• ACTION ITEM: Would you please retype, exactly, the lines of the listing below between the line with "3R-copper indium oxide" and the line with "PtNi3Si4 & R3 & at 12 GPa & LDA & 11.2 & - \\", inclusive?

==== SUPPLIED DATA ====

Crystal & Symmetry & System & Method & Volume [Å³/atom] & experiment \\
\hline
AlIn$_{2}$N$_{3}$ & P6$_{3}$mc, hexagonal & - & optB88-vdW & 14.1 & - \\
AgKBr$_{3}$ & R3c, rhombohedral & - & PBE & 31.1 & - \\
Sc$_{2}$LuLaO$_{6}$ & P$\bar{3}$m1, trigonal & - & MACE-MPA-0 (machine-learned potential) & 14.2 & - \\
AuInSb$_{2}$ & P3m1, trigonal & - & SCAN & 30.8 & - \\
ordered Ge$_{0.2}$Si$_{0.8}$C & I$\bar{4}$m2, tetragonal & +2.4% [110] uniaxial strain & PET-OMat-S+D3(BJ) (machine-learned potential) & 10.7 & - \\
VTiNb$_{2}$O$_{8}$ & Cm, monoclinic & -0.75% [010] uniaxial strain & MACE-MPA-0 (machine-learned potential) & 13.4 & - \\
Al$_{6}$CuRh & P$\bar{6}$m2, hexagonal & P = 2.5 GPa & PET-MAD-S 1.6 (machine-learned potential) & 14.9 & - \\
AgCuCl$_{2}$ & P$\bar{4}$m2, tetragonal & - & PBEsol & 21.6 & - \\
Sm2Co2Ge & Fdd2 & - & PBE & 19.1 & - \\
Ni$_{2}$CoFe & Pmm2, orthorhombic & - & MACE-MPA-0 (machine-learned potential) & 11.2 & - \\
VPdAgF$_{6}$ & P31c, trigonal & - & PBE+U & 14.1 & - \\
CuCoLaSi$_{2}$ & I$\bar{4}$m2, tetragonal & - & PET-OMat-S (machine-learned potential) & 16.6 & - \\
B20 manganese monosilicide & P2$_{1}$3, cubic & - & PBEsol & 11.2 & volume 11.82 Å³/atom (diffraction) \\
VInSrO$_{4}$ & I4mm, tetragonal & - & CHGNet 0.3.0 (machine-learned potential) & 13.5 & - \\
ordered InSb$_{0.75}$As$_{0.25}$ & P3m1, trigonal & - & PBEsol & 33.0 & - \\
Na$_{2}$FBr & Pmmn, orthorhombic & - & PBE & 20.3 & - \\
Al$_{6}$NiCoRu & P3m1, trigonal & - & r2SCAN & 15.4 & - \\
ordered Sn$_{0.25}$Si$_{0.75}$C & P3m1, trigonal & (0001) biaxial strain, ε = -1.5% & PBEsol & 11.4 & - \\
3R-copper indium oxide & - & (10$\bar{1}$0) biaxial strain, ε = +1% & PBEsol & 13.8 & unstrained CuInO2 (R-3m): volume 13.60 Å³/atom (diffraction) \\
PdTiSi$_{2}$ & P2$_{1}$/m, monoclinic & (100) biaxial strain, ε = +2.4% & PBEsol & 15.0 & - \\
Ga$_{2}$Zn$_{2}$Se$_{5}$ & P$\bar{3}$m1, trigonal & - & PBE+D3(BJ) & 20.1 & - \\
Mg3CdO4 & Pm-3m & -2% biaxial strain in the (001) plane & PET-OMat-S (machine-learned potential) & 10.7 & - \\
InTaScC & P6$_{3}$mc, hexagonal & (0001) biaxial strain, ε = +0.8% & PET-OMAD-S (machine-learned potential) & 16.4 & - \\
AlGaInP$_{3}$ & P3m1, trigonal & - & PBEsol & 21.9 & - \\
Fe2RhNi & P4/mmm & +0.75% uniaxial strain along [001] & PBE & 12.6 & - \\
BeInAs & P6$_{3}$/mmc, hexagonal & - & PET-MAD-S 1.6 (machine-learned potential) & 21.2 & - \\
Cu2O & Pn-3m & +4.5% uniaxial strain along [110] & MACE-MPA-0 (machine-learned potential) & 13.2 & unstrained Cu2O (Pn-3m): volume 12.97 Å³/atom (diffraction) \\
Lu5Fe2B7 & Cmmm & - & PBE & 14.5 & - \\
Fe5Co3 & Im-3m & -3% biaxial strain in the (111) plane & PBEsol & 10.6 & - \\
fcc palladium & - & - & LDA & 14.1 & volume 14.75 Å³/atom (diffraction) \\
MnFeGe & P6$_{3}$/mmc, hexagonal & - & PET-OMat-S (machine-learned potential) & 12.8 & - \\
PtNi3Si4 & R3 & at 12 GPa & LDA & 11.2 & - \\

We ran r2SCAN+rVV10 on HgIn2S2 (P-6m2) and found that its V/N is 28.1 Å³/atom. When Cs3H(SH)2 (C2/m) is calculated with r2SCAN+rVV10, the crystallographic density Dx is 3.65 g/cm3, the decomposition energy ΔEd (compound minus competing phases) is 67 meV/atom and the cohesive energy of the solid is 2.72 eV atom⁻¹. We ran r2SCAN on LiMg2Ru (Fm-3m) and found that its crystallographic density Dx is 4.08 g/cm3, its decomposition energy ΔEd (compound minus competing phases) is 134 meV/atom, its cohesive energy of the solid is 2.79 eV atom⁻¹ and its DOS at the Fermi level is 0.41 per eV per atom. When CeIr2B2C (I4/mmm) is calculated with r2SCAN, the crystallographic density Dx is 12.15 g/cm3, the decomposition energy ΔEd (compound minus competing phases) is 3 meV/atom, the cohesive energy of the solid is 7.05 eV atom⁻¹ and the DOS at the Fermi level is 0.31 per eV per atom. We ran r2SCAN+rVV10 on BaCaAs2O7 (P-1) and found that its heat of formation is -2.34 eV atom⁻¹. We ran r2SCAN on BiCuSe2 (R-3m) and found that its total magnetic moment per atom is 0.00 μB per atom. When MgGeTe2 (R-3m) is calculated with HSE06, the calculated E_gap is 0.63 eV. When YZr2TaO8 (I-42m) is calculated with r2SCAN, the calculated smallest valence-to-conduction band separation at the same k-point is 4.73 eV. We ran r2SCAN on Ti2MnBe2 (Fdd2) and found that its V/N is 12.9 Å³/atom. We ran G0W0 with spin-orbit coupling on lithium orthogermanate (Cmcm) and found that its calculated E_gap is 7.69 eV. When Sn3Sb2Te3 (Pm-3m) is calculated with r2SCAN, for the best-conducting or the mean polarisation, the energy ħω_pl of the lowest plasma resonance (highest-conductivity or mean polarisation) is 5.60 eV. Experiment gives PbF2 (Fm-3m) a highest zone-centre phonon of 257 cm⁻¹ (300 K, Raman scattering). We ran r2SCAN on PbF2 (P-62c) and found that its highest Γ-point phonon frequency without LO–TO splitting is 349 1/cm, its dominant Raman peak position (120–400 cm⁻¹ window) is 208 1/cm, its scattering efficiency S of the strongest band at Raman shifts from 120 to 400 cm⁻¹ is 53.4 10⁻⁹ per cm and steradian, its total Raman scattering efficiency in the 120–400 cm⁻¹ range (excluding LO modes) is 178.6 10⁻⁹ per cm and steradian and its area of the dominant Raman band in the 120–400 cm⁻¹ window normalised to the whole-spectrum area is 18 %. Experimentally, KScO2 (R-3m) has a density of 3.46 g/cm³ (α-NaFeO2 type, powder). We ran r2SCAN on KScO2 (R-3m) and found that its crystallographic density Dx is 3.51 g/cm3. We ran rev-vdW-DF2 on NaBaOI (P4/nmm) and found that its calculated E_gap is 0.15 eV. We ran r2SCAN on Zr5Ga3 (P6_3/mcm) and found that its total magnetic moment per atom is 0.15 μB per atom. We ran rev-vdW-DF2 on SBr3Cl (Pc) and found that its total magnetic moment per atom is 0.00 μB per atom.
{"compound": "H interstitial near the amorphous HfO2/amorphous In3GaZn2O8 interface", "system": "7.0 Å from interface 2 in a-In3GaZn2O8, bonded to 1 O for q = +1 and to 2 In for q = -1", "method": "DFT-HSE06", "remark": "one site in one model; its depth differs with its charge", "net spin moment (charge state -1) [μB]": 0.00, "length of the H atom's shortest bond, to In (charge state -1) [Å]": 1.853, "intrinsic atomic orbital (IAO) charge of the H atom (charge state -1) [e]": -0.23}
{"compound": "H interstitial near the amorphous SiO2/amorphous InGaZnO4 interface", "system": "4.1 Å from interface 2 in a-SiO2, bonded to 1 O for q = +1 and to 1 Si for q = -1", "method": "DFT-HSE06", "remark": "one site in one model", "net spin moment (charge state -1) [μB]": 0.00, "length of the H atom's shortest bond, to Si (charge state -1) [Å]": 1.464, "intrinsic atomic orbital (IAO) charge of the H atom (charge state -1) [e]": -0.19}
{"compound": "Ti on Hf's site near the interface of amorphous HfO2 on amorphous SiO2", "system": "0.4 Å into the amorphous HfO2 from interface 2, at a site bonded to 7 O", "method": "DFT-HSE06", "remark": "one site in one model", "net spin moment (charge state -2) [μB]": 2, "length of the Ti atom's shortest bond, to O (charge state -2) [Å]": 2.037, "intrinsic atomic orbital (IAO) charge of the Ti atom (charge state -2) [e]": 1.13, "largest Hirshfeld spin of one atom, on Ti (charge state -2) [μB]": 1.60}
{"compound": "interstitial C near the interface of SiO2 with the polar 4H-SiC faces, (0001) and (000-1)", "system": "4.5 Å inside the a-SiO2 layer, measured from interface 2 with the C-face (000-1) of 4H-SiC, charge +2: bonded to 1 O + 1 Si, charge -2: bonded to 1 O + 2 Si", "method": "DFT-HSE06", "remark": "one site in one model", "net spin moment (charge state +2) [μB]": 0.00, "length of the C atom's shortest bond, to O (charge state +2) [Å]": 1.109, "intrinsic atomic orbital (IAO) charge of the C atom (charge state +2) [e]": 0.34}
{"compound": "nitrogen vacancy near the Si4O5N2/Si(001) interface", "system": "3-coordinated site (all Si) in amorphous Si4O5N2, 0.4 Å away from interface 1", "method": "DFT-HSE06", "remark": "one site in one model; the defect moves or rebonds away from this site", "net spin moment (charge state +1) [μB]": 0.00, "shortest distance across the vacancy, Si-Si (charge state +1) [Å]": 2.52}
{"compound": "Si DB with Si_2O backbonding near the interface of ZrO2/SiO2/Si(001)", "system": "0.5 Å deep in Si, interface 4, bottom Si(001)/SiO2 interface", "method": "DFT-HSE06", "remark": "one site in one model", "net spin moment (charge state 0) [μB]": 1, "length of the Si atom's shortest bond, to O (charge state 0) [Å]": 1.64, "intrinsic atomic orbital (IAO) charge of the Si atom (charge state 0) [e]": 0.53, "largest Hirshfeld spin of one atom, on Si (charge state 0) [μB]": 0.59}
{"compound": "O vacancy near the amorphous HfO2/amorphous InGaZnO4 interface", "system": "interface 1, depth 2.7 Å into a-InGaZnO4, CN(Ga) = 1, CN(In) = 1, CN(Zn) = 1", "method": "DFT-HSE06", "remark": "one site in one model", "net spin moment (charge state 0) [μB]": 0.00, "shortest distance across the vacancy, Zn-In (charge state 0) [Å]": 2.91}
{"compound": "near-interfacial V_O defect containing 2 added H atoms, a-HfO2 on a-InGaZn4O7", "system": "at a depth of 0.9 Å in amorphous InGaZn4O7 from interface 2", "method": "DFT-HSE06", "remark": "one site in one model; the passivant doesn't stay bonded at the defect; the defect moves or rebonds away from this site; its depth differs with its charge", "net spin moment (charge state +3) [μB]": 1, "largest Hirshfeld spin of one atom, on In (charge state +3) [μB]": 0.31}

DFT results

DFT-r2SCAN predicts that cubic quadruple perovskite Mn₇SrO₁₂ has a V/N of 10.1 Å^3/atom. DFT-r2SCAN predicts that Ta6SnSi [Pm-3] has a V/N of 17.6 Å^3/atom. DFT-r2SCAN gives Pd₂MgKH₆ [#225] a magnetic moment per atom of 0.00 μB/atom. DFT-PBE gives tantalum diarsenide [#12] a calculated energy gap of 0.00 eV. DFT-HSE06 gives Be₂MgO₃ [#44] an enthalpy of formation of -2.72 eV per atom. r²SCAN with independent particles and HSE06's gap predicts that diboron trioxide [#43] (gap: HSE06, wavelength: 589, thickness: 500) has an IPA optical dielectric constant of 2.40. PBEsol+DMFT at 600 K predicts that α-CrSr₂O₄ (double counting: following, kelvin: 600) has a magnetic-ion character at the poorer band edge in DMFT, set to 0 if gapless or if a wide band determines the gap of 0.0 %. r²SCAN+rVV10 gives Tl₂Cs₂IBr₃ [#166] a calculated energy gap of 3.00 eV. DFT-r2SCAN predicts that Eu2BN2Cl [R-3m] (remark: the magnetic order is undecided) has a site magnetic moment (max.) of 6.69 μB, a net magnetization of 1.38 T, an absolute value of the spin polarization at EF of 100 % and an energy gain of the FM state over the most stable alternative spin configuration of 0.0 meV per magnetic atom. DFT-r2SCAN gives GdLi₂KAs₂ [#164] a bulk modulus B0 of 35 GPa. DFT (HSE06) predicts that MnMgF₆ [#148] has a bandgap of the HSE06 calculation used as input to G0W0 of 5.18 eV. DFT-r2SCAN predicts that zinc aluminum sulfide [#82] has an optical dielectric constant calculated with r2SCAN of 4.74. r²SCAN+rVV10 gives InLi₃Br₆ [#12] a magnetic moment per atom of 0.00 μB/atom. DFT-HSE06 gives CuK₂P [#63] a calculated energy gap of 1.89 eV. DFT-r2SCAN predicts that CrRbF₃ [#152] has an enthalpy of formation of -2.88 eV per atom. DFT-PBE predicts that VTlCs₂S₄ [#121] has a magnetic moment per atom of 0.00 μB/atom.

Computed values

crystal, symmetry, system, method, remark, formation energy E_f [eV]
rhombohedral Ti3PtSe6, R-3, "neutral O(i), relative to the pure elements, supercell of 30 atoms", HSE, doubtful: it includes the strain energy of another functional's geometry, -0.99
triclinic Pb2SnSeTe2, P1, "neutral Pb(Sn) (next to 1 Se and 5 Te), relative to the pure elements, supercell of 24 atoms", GGA-PBEsol, -, -0.15
monoclinic Y4SnPTe2, P2/m, "neutral V(P), relative to the pure elements, supercell of 32 atoms", HSE, doubtful: it includes the strain energy of another functional's geometry, 4.42
trigonal InAl2As3, P3m1, "neutral V(As) (site 3 of 6), relative to the pure elements, supercell of 36 atoms", r²SCAN, -, 4.61
orthorhombic Mo2CrIr5, Amm2, "neutral Cr(Mo) (next to 2 Cr, 8 Ir and 2 Mo), relative to the pure elements, supercell of 32 atoms", GGA-PBEsol, -, 0.25
TaPt9Ga2, P4/mmm, "neutral Ga vacancy, 24-atom cell, from the pure elements", r²SCAN, -, 2.41
Li2CoGeS4, Pc, "neutral Li-on-Ge antisite, 32-atom cell, from the pure elements", GGA-PBEsol, -, 1.33
tetragonal Co3Pt, I4/mmm, "neutral V(Pt), 32-site supercell, μ_Co at the Co-rich limit", HSE, doubtful: it includes the strain energy of another functional's geometry, -0.36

First-principles data

vanadium(III) oxyfluoride (VOF) (P2₁/c), uniaxial [001] strain of +1% by DFT-PBEsol -> net magnetic moment 0.67 μB per atom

====

• FINAL ANSWER:
3R-copper indium oxide & - & (10$\bar{1}$0) biaxial strain, ε = +1% & PBEsol & 13.8 & unstrained CuInO2 (R-3m): volume 13.60 Å³/atom (diffraction) \\
PdTiSi$_{2}$ & P2$_{1}$/m, monoclinic & (100) biaxial strain, ε = +2.4% & PBEsol & 15.0 & - \\
Ga$_{2}$Zn$_{2}$Se$_{5}$ & P$\bar{3}$m1, trigonal & - & PBE+D3(BJ) & 20.1 & - \\
Mg3CdO4 & Pm-3m & -2% biaxial strain in the (001) plane & PET-OMat-S (machine-learned potential) & 10.7 & - \\
InTaScC & P6$_{3}$mc, hexagonal & (0001) biaxial strain, ε = +0.8% & PET-OMAD-S (machine-learned potential) & 16.4 & - \\
AlGaInP$_{3}$ & P3m1, trigonal & - & PBEsol & 21.9 & - \\
Fe2RhNi & P4/mmm & +0.75% uniaxial strain along [001] & PBE & 12.6 & - \\
BeInAs & P6$_{3}$/mmc, hexagonal & - & PET-MAD-S 1.6 (machine-learned potential) & 21.2 & - \\
Cu2O & Pn-3m & +4.5% uniaxial strain along [110] & MACE-MPA-0 (machine-learned potential) & 13.2 & unstrained Cu2O (Pn-3m): volume 12.97 Å³/atom (diffraction) \\
Lu5Fe2B7 & Cmmm & - & PBE & 14.5 & - \\
Fe5Co3 & Im-3m & -3% biaxial strain in the (111) plane & PBEsol & 10.6 & - \\
fcc palladium & - & - & LDA & 14.1 & volume 14.75 Å³/atom (diffraction) \\
MnFeGe & P6$_{3}$/mmc, hexagonal & - & PET-OMat-S (machine-learned potential) & 12.8 & - \\
PtNi3Si4 & R3 & at 12 GPa & LDA & 11.2 & - \\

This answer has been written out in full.